Candlestick patterns are a widely used tool for analysing market price action. Many traders incorporate them into their strategies to understand what is happening in the market and to identify potential trading opportunities. While there are numerous candlestick patterns, the hammer candlestick pattern is particularly useful for the insights it offers.
This material is for informational purposes only and not financial advice. Consult a financial advisor before making investment decisions.
Table of Contents
- Key Takeaways
- Understanding the Hammer Candlestick Pattern
- FTSE 100 and FTSE 250: How the Hammer Affects Major Indices
- GBP/USD and EUR/GBP: Exchange Rates and the Hammer Candlestick Pattern
- Gold and Oil: Safe Haven Assets and the Hammer Candlestick Pattern
- Trading Concepts and Strategies
- The Premium Analytics Candlestick Screener
- Conclusion
Key Takeaways
- The hammer candlestick signals a potential bullish reversal in the market, usually after a downtrend.

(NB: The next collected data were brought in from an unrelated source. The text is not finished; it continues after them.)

DFT results

GGA-PBEsol run on Pb2SeTe (space group P-1, #2), (001) slab, 21.8 Å thick finished: ionization energy = 4.08 eV
DFT-LDA run on ScCdInO4 (space group R3m, #160), (11-20) slab, 7.0 Å thick finished: ionization energy = 6.00 eV
r²SCAN run on CaO, (001) slab, 7.2 Å thick finished: ionization energy = 4.23 eV
r²SCAN+D3(BJ)-ATM run on Mo3S4Se2, 2D sheet (remark: doubtful) finished: ionization energy = 6.20 eV
PBE+D3(BJ) run on In2S3 (space group R-3m, #166), 2D sheet, 1-layer-thick film finished: ionization energy = 6.86 eV
SCAN run on chalcopyrite CdSnAs2 (space group I-42d), (110) surface, 8.6 Å film finished: ionization energy = 5.13 eV
DFT-LDA run on Sn2SSe (space group Amm2, #38), 2D sheet, number of layers: 4 (remark: doubtful) finished: ionization energy = 4.48 eV
GGA-PBEsol run on BaHfS3 (space group P3m1, #156), (11-20) slab, 8.9 Å thick finished: ionization energy = 4.30 eV
GGA-PBE run on wurtzite MgO (space group P63mc, #186), (10-10) slab, 14.3 Å thick finished: ionization energy = 5.19 eV; vs experiment: MgO (Fm-3m): ionisation energy 9.1 eV (UPS)
PBE+D3(BJ) run on 4H-SnS2, 2D sheet, number of layers: 2 finished: ionization energy = 6.70 eV; vs experiment: SnS2 (P-3m1): ionisation energy 6.44 eV (single crystal, 300 K, slight surface contamination, possible band bending, XPS)
r²SCAN run on HfS2 (space group P63/mmc, #194), 2D sheet, number of layers: 2 finished: ionization energy = 6.94 eV
r²SCAN run on scotlandite (PbSO3), (010) slab, 8.1 Å thick finished: ionization energy = 6.21 eV
DFT-LDA run on monoclinic ZrO2, (010) slab, 7.9 Å thick finished: ionization energy = 4.08 eV
HSE06@PBE run on GaAlN2 (space group Pmc21, #26), (010) slab, 5.5 Å thick finished: ionization energy = 6.58 eV
DFT-LDA run on Ge4TeSe3, sheet finished: ionization energy = 4.32 eV
GGA-PBE run on alpha-HGaO2, (010) slab, 4.5 Å thick finished: ionization energy = 8.43 eV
* trigonal C3 Hf2 Ta1 in P-3m1, no. 164: PET-MAD-S 1.6 (machine-learned potential) volume 12 Å³/atom
* stishovite (SiO2) in P42/mnm: PBE calculated smallest direct gap 5.415 eV; vs expt.: optical gap = 8.75 eV (single crystal, 290 K, optical absorption threshold)
* 3C-SiC in F-43m, +2% biaxial strain in the (111) plane: PBEsol lattice constant a 4.408 Å, density 3.110 g/cm³, mean distance to the nearest neighbour 1.890 Å, shortest distance from C to its first shell of neighbours 1.890 Å, longest distance from C to its first shell of neighbours 1.915 Å, strain normal to the (111) plane -0.416 %; vs expt.: unstrained SiC (3C, F-43m): a = 4.36 Å (300 K); unstrained SiC (β, F-43m): density = 3.2 g/cm³ (powder)
* In1 S1 Sc1 Te2, two-dimensional crystal, +1% in-plane biaxial strain: PBEsol (remark: without LO-TO splitting) top optical phonon 270 cm-1
* trigonal Ag1 In1 in P-3m1, no. 164, +2% isotropic strain within the (0001) plane: r2SCAN+SOC (remark: doubtful: the k-mesh, or the interpolation on it, may be too coarse) density of states within about 0.2 eV of the Fermi level 0.342 states/eV per atom, mean Fermi velocity 9.922 10⁵ m/s
* hexagonal La2 N2 S2 Zr1 in P-6m2, no. 187: SevenNet-l3i5 (machine-learned potential) volume 21 Å³/atom
* PtSn in P63/mmc, on the lattice of AuSn: PBEsol mean distance to the nearest neighbour 2.815 Å, mean distance from the Pt site to its 8 nearest neighbours 2.838 Å
* wurtzite CuCl in P6₃mc, no. 186: PBEsol+U elastic constant C33 85.01 GPa, elastic constant C44 10.72 GPa
* InGaAl2S6 in P-3m1: MACE-MPA-0 (machine-learned potential) elastic constant C44 39.38 GPa, Poisson's ratio (Hill average) 0.338, longitudinal speed of sound in a polycrystal 6.045 km/s, transverse speed of sound in a polycrystal 2.994 km/s, elastic Debye temperature 367.8 K
* hexagonal Re2 Si1 in P6₃/mmc, no. 194: PBEsol density 16.05 g/cm³, mean distance to the nearest neighbour 2.517 Å, lattice constant a 4.352 Å, lattice constant c 5.052 Å, mean distance from the Re site to its first shell of neighbours 2.731 Å
* orthorhombic ordered TiSi₀.₅Ge₀.₅ in Pmmm, no. 47, +2.4% biaxial (100) strain at constant perpendicular cell length: PBE lowest optical phonon at the zone centre (negative if imaginary) 53.08 cm⁻¹
* NiS in Fm-3m: CHGNet 0.3.0 (machine-learned potential) volume 13 Å³/atom; vs expt.: NiS (R3m): volume = 14.02 Å³/atom (diffraction)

- It features a small body towards the top of the candle with a long lower wick. This should be at least twice the size of the body.
- Hammer candles show a reversal of price action after a significant down move in the session, highlighting that buyers are gaining control.
- Due to the hammer candle reflecting the psychological dynamics between buyers and sellers, they can identify bullish trend reversals and impulse waves.
- The Admiral Markets Premium Analytics Screener can automatically detect various chart and candlestick patterns on over 8,000 global instruments.
Understanding the Hammer Candlestick Pattern
The hammer candlestick has several key characteristics and features. Typically, it features a small body that has developed towards the top of the wick. There may be no upper wick, in some cases, or it should be very small. The lower wick, or shadow, should be much longer and at least twice the size of the upper wick.
What does the hammer candle tell us? Every candle shows the psychological battle between the buyers and sellers of the market. The hammer is known as a bullish reversal candlestick. This is because the long lower wick shows that sellers drove it lower in the session, but buyers rejected this push lower and the price rallied back towards the top of the candle.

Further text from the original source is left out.